Harrelson's past film credits include "Play It to the Bone,” "The Thin Red Line,” "The Hi-Lo Country,” "Edtv,” "Wag The Dog,” "Welcome to Sarajevo,” "Kingpin,” "Natural Born Killers,” "Indecent Proposal” and "White Men Can't Jump.”

A committed environmentalist, Harrelson joined his activism with his film efforts in Ron Mann's "Go Further,” a road documentary following Woody and friends on their bicycle journey down the Pacific Coast Highway from Seattle to Santa Barbara.

Harrelson first endeared himself to millions of viewers as a member of the ensemble cast of NBC's long-running hit comedy "Cheers.” For his work as the affable bartender Woody Boyd, he won an Emmy in 1989 and was nominated four additional times. He earned another nomination in 1999 when he reprised the role in a guest appearance on "Frasier.” He later made a return to television with a recurring guest role on the hit NBC series "Will & Grace.”

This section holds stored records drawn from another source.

rhombohedral Ti$_{2}$Mg$_{3}$ [No. 166]
functional: r2SCAN
ρ$_{calc}$: 2.798 g/cm^3
average nearest-neighbour interatomic distance: 2.934 Å
lattice parameter a: 3.047 Å
unit cell dimension c: 37.36 Å
mean Ti-site bond distance (CN = 12): 2.984 Å

orthorhombic K$_{4}$Br$_{3}$Cl [No. 44]
functional: r2SCAN
ρ$_{calc}$: 2.070 g/cm^3
average nearest-neighbour interatomic distance: 3.181 Å
lattice parameter a: 5.545 Å
lattice constant b: 12.96 Å
unit cell dimension c: 9.635 Å
average distance d$_{avg}$ from Cl to the 5 nearest atoms: 3.163 Å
Computed values

1. Ag1 Mg1 (space group R-3m, #166), (0001)-plane biaxial strain: -4.5%, cell clamped out of plane: LDA density of states within about 0.2 eV of the Fermi level 0.308 states/eV per atom, mean Fermi velocity 10.45 10⁵ m/s, energy relative to the unstrained cell 47.73 meV/atom, mean in-plane stress, positive in tension -10.96 GPa
2. F4 Fe1 Mg1 (space group Cmmm, #65): GGA-PBEsol volume 12 Å³/atom
3. Lu1 Nb1 O4 (space group Pmc21, #26): MACE-MPA-0 (machine-learned potential) energy of formation -3.2 eV/atom
4. K1 Mo1 S2 (space group P-1, #2), uniaxial strain ∥ [100]: -1%: GGA-PBEsol mean electron mass 0.53 m_e
5. TiWN2 (space group P3m1): GGA-PBEsol (remark: doubtful: it includes the strain energy of another functional's geometry) energy of formation -0.9 eV/atom
6. Bi1 Sb1 Se3 (space group Pnma, #62): LDA volume 27 Å³/atom
7. α-Si3N4 (space group P31c, #159), pressure: 3 GPa: HSEsol calculated band gap 6.0 eV; vs measured: Si3N4 (P31c) at ambient pressure: optical gap = 5.6 eV (powder, diffuse reflectance edge)
8. Ag1 Co3 (space group Pmmm, #47): PET-OMat-S (machine-learned potential) volume 13 Å³/atom
9. Cu1 La2 Pd1 Si4 (space group Amm2, #38): GGA-PBE volume 20 Å³/atom
10. Al1 As3 Ga1 In1 (space group Imm2, #44), uniaxial strain ∥ [010]: -1.5%: GGA-PBE volume 25 Å³/atom
11. cubic PbTiO3 (space group Pm-3m), at 16 GPa: PET-MAD-S 1.6 (machine-learned potential) volume 11 Å³/atom; vs measured: PbTiO3 (P4mm) at ambient pressure: volume = 12.67 Å³/atom (158 K, diffraction)
12. Cl3 Cs1 Pb1 (space group I4/mcm, #140): PET-OMat-S (machine-learned potential) volume 37 Å³/atom; vs measured: Cl3 Cs1 Pb1 (Pm-3m): volume = 35.22 Å³/atom (diffraction)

Computed values

Calculations on the gas-phase reaction Al(CH3CH(CH2)CH3)Br2 → Al(CH3)Br2 + CH3CHCH2 with transition-state theory on CCSD(T)//PBE0-D3(BJ) with Lindemann falloff (remark: the same calculation in ωB97M-V missed its lab check on main-group rates) yield a base-10 logarithm of the reaction rate constant in s⁻¹ at 300 °C in N$_2$ at 100 Pa of -1.4.
With rev-vdW-DF2, we obtain for the reaction AlHCl2* → AlHCl* + Cl* on Al-terminated θ-CuAl2(001) (remark: this method missed its lab check) a barrier height from the adsorbed reactant to the transition state of 0.23 eV and an E$_{TS}$ relative to the gas-phase reactant of -1.49 eV.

crystal & space group & case & method & volume per atom [A^3/atom] & experiment \\
\hline
AgPdSn & Amm2 & - & DFT (r2SCAN) & 18.5 & - \\
hexagonal WSi2 & - & under biaxial strain of -1% in the (10-10) plane & DFT (r2SCAN) & 13.1 & unstrained WSi2 (I4/mmm): volume = 13.48 Å³/atom (diffraction) \\
Rb2TeO2F4 & I4/m & -0.8% uniaxial strain along [001] & DFT (r2SCAN) & 19.0 & - \\
Cu2InAlSSe3 & P1 & - & DFT-PBEsol & 21.8 & - \\
In2Ga2AsP3 & C2 & - & r²SCAN+D3(BJ) & 23.1 & - \\
B2AsP & P-4m2 & - & MS1 & 12.7 & - \\
CdPb2Se3 & P-3m1 & - & DFT (r2SCAN) & 27.2 & - \\
In2GaSbAs2 & I-4m2 & - & PET-MAD-S 1.6 (machine-learned potential) & 28.5 & - \\
SrAsH & P21/m & - & DFT (r2SCAN) & 22.4 & - \\
In4NAs3 & Amm2 & - & MACE-MPA-0 (machine-learned potential) & 25.6 & - \\
Cd4SnS5 & I4/mmm & at 1 gigapascals & hybrid DFT (HSE06) & 20.8 & - \\
antiperovskite Mg3NAs & - & - & DFT (LDA) & 14.4 & - \\
Al3InP3Sb & Pmm2 & - & DFT (r2SCAN) & 23.8 & - \\
Ti2NiAg & P4mm & - & DFT-PBEsol & 14.8 & - \\
Ti2ZnN & P63/mmc & - & HISS & 12.8 & - \\
GaB4As3PSb & P1 & [100] axis strained uniaxially by -1.6% & DFT (r2SCAN) & 15.5 & - \\
MgSrCu2 & P63/mmc & - & DFT (r2SCAN) & 23.0 & - \\
Rb6OPo2 & P-3m1 & - & PET-MAD-S 1.6 (machine-learned potential) & 38.5 & - \\
TlPS2TeSe & P1 & - & DFT-PBEsol & 28.0 & - \\
Zr8AgAuGa2 & P422 & - & r²SCAN+SOC & 20.8 & - \\
Ca4Se2BrCl3 & Cm & - & PET-OMAD-S+D3(BJ) (machine-learned potential) & 25.5 & - \\
Ca2MgPAs & Cmc21 & - & PET-OMAD-S (machine-learned potential) & 23.9 & - \\
Fe2Co & Cmmm & - & hybrid DFT (HSE06) & 11.9 & - \\
BaMg4Ga2Si & P4/mmm & - & PET-OMAD-S (machine-learned potential) & 23.5 & - \\
In2Ga4Te3SSe2 & Cm & - & MACE-MPA-0+D3(BJ) (machine-learned potential) & 28.4 & - \\
TaMo3Se7Te & P3m1 & at 3 gigapascals & rVV10 & 21.1 & - \\
SrMgNBr & R-3m & - & DFT-PBEsol & 19.1 & - \\
Hf2TiCoV4Ge4 & Amm2 & - & PET-OMat-S (machine-learned potential) & 15.7 & - \\
MgY2ScN & P4/mmm & - & DFT-PBEsol & 20.9 & - \\
Lu2C3N6 & R-3c & [1-100] axis strained uniaxially by +0.8% & DFT (r2SCAN) & 15.2 & unstrained Lu2C3N6 (R-3c): volume = 15.13 Å³/atom (293 K, diffraction) \\
Ga2AlPAs2 & P3m1 & at 4 GPa & GFN1-xTB (tight binding) & 21.6 & - \\
YSc2AlN4 & R-3m & - & DFT (r2SCAN) & 11.4 & - \\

DFT (r2SCAN) run on CoRh5 (Pmmm) finished: Drude plasma frequency = 5.27 eV, rms band velocity at the Fermi level = 3.30 ×10⁵ m/s, product of resistivity and mean free path = 6.57 ×10⁻¹⁶ Ω m², minimum plasma frequency = 4.14 eV, highest plasma frequency ωp in any direction = 6.71 eV, ρ × λ (best axis) = 4.47 ×10⁻¹⁶ Ω m²
DFT (r2SCAN) run on cubic ZrK2TeO6 (Fm-3m, #225) finished: ΔE(VB1–VB2) = 0.00 eV
r2SCAN+rVV10 run on monoclinic PbBaSiS4 (P21/m, #11) finished: Ba 5p electron count per atom (filled states) = 6.0, occupied Ba 5p band center relative to the valence band maximum = -12.02 eV, Pb 6s electron count per atom (filled states) = 2.0, occupied Pb 6s band center relative to the valence band maximum = -6.39 eV, Pb 6p electron count per atom (filled states) = 1.4, Si 3p electron count per atom (filled states) = 2.2
r2SCAN shifted to the HSE06 gap run on MgTeO3 (Pnma) finished: zero-frequency electronic refractive index = 2.08, ε_inf = 4.34, RI at 589 nm = 2.14, static electronic birefringence = 0.167, Δn(589 nm) = 0.186, Abbe coefficient = 27
DFT (r2SCAN) run on tetragonal Ga2CuIr4Ni (P4/mmm, #123) finished: Ni 3d electron count per atom (filled states) = 8.6, Ni 3d-band center vs. EF (occupied states) = -2.65 eV, Ir 5d electron count per atom (filled states) = 8.1, Ir 5d-band center vs. EF (occupied states) = -3.00 eV, Cu 3d electron count per atom (filled states) = 9.7, Cu 3d-band center vs. EF (occupied states) = -2.64 eV
r2SCAN+rVV10 run on tetragonal Cd2PCl (I-42d, #122) finished: ΔE(VB1–VB2) = 0.00 eV
DFT (r2SCAN) run on Hf2CoGe2 (C2/m) finished: 44 component of the elastic stiffness tensor in Voigt notation = 94.7 GPa, 55 component of the elastic stiffness tensor in Voigt notation = 77.2 GPa, 66 component of the elastic stiffness tensor in Voigt notation = 85.1 GPa, 15 component of the elastic stiffness tensor in Voigt notation = -4.7 GPa, 25 component of the elastic stiffness tensor in Voigt notation = 18.3 GPa, 35 component of the elastic stiffness tensor in Voigt notation = 11.1 GPa
hybrid DFT (HSE06) run on CsAuSe2 (Cmcm) finished: computed bandgap energy = 1.72 eV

Balancing his film and television work with a career-long commitment to the theatre, in 1999, Harrelson directed his own play, "Furthest From the Sun,” at the Theatre de la Juene Lune in Minneapolis. He followed with the Roundabout's 2000 Broadway revival of the N. Richard Nash play "The Rainmaker”; Sam Shepard's "The Late Henry Moss,” the following year; and John Kolvenbach's "On an Average Day,” opposite Kyle MacLachlan, presented on London's West End in the fall of 2002. In the summer of 2003, Harrelson directed the Toronto premiere of Kenneth Lonergan's "This is Our Youth,” at the Berkeley Street Theatre.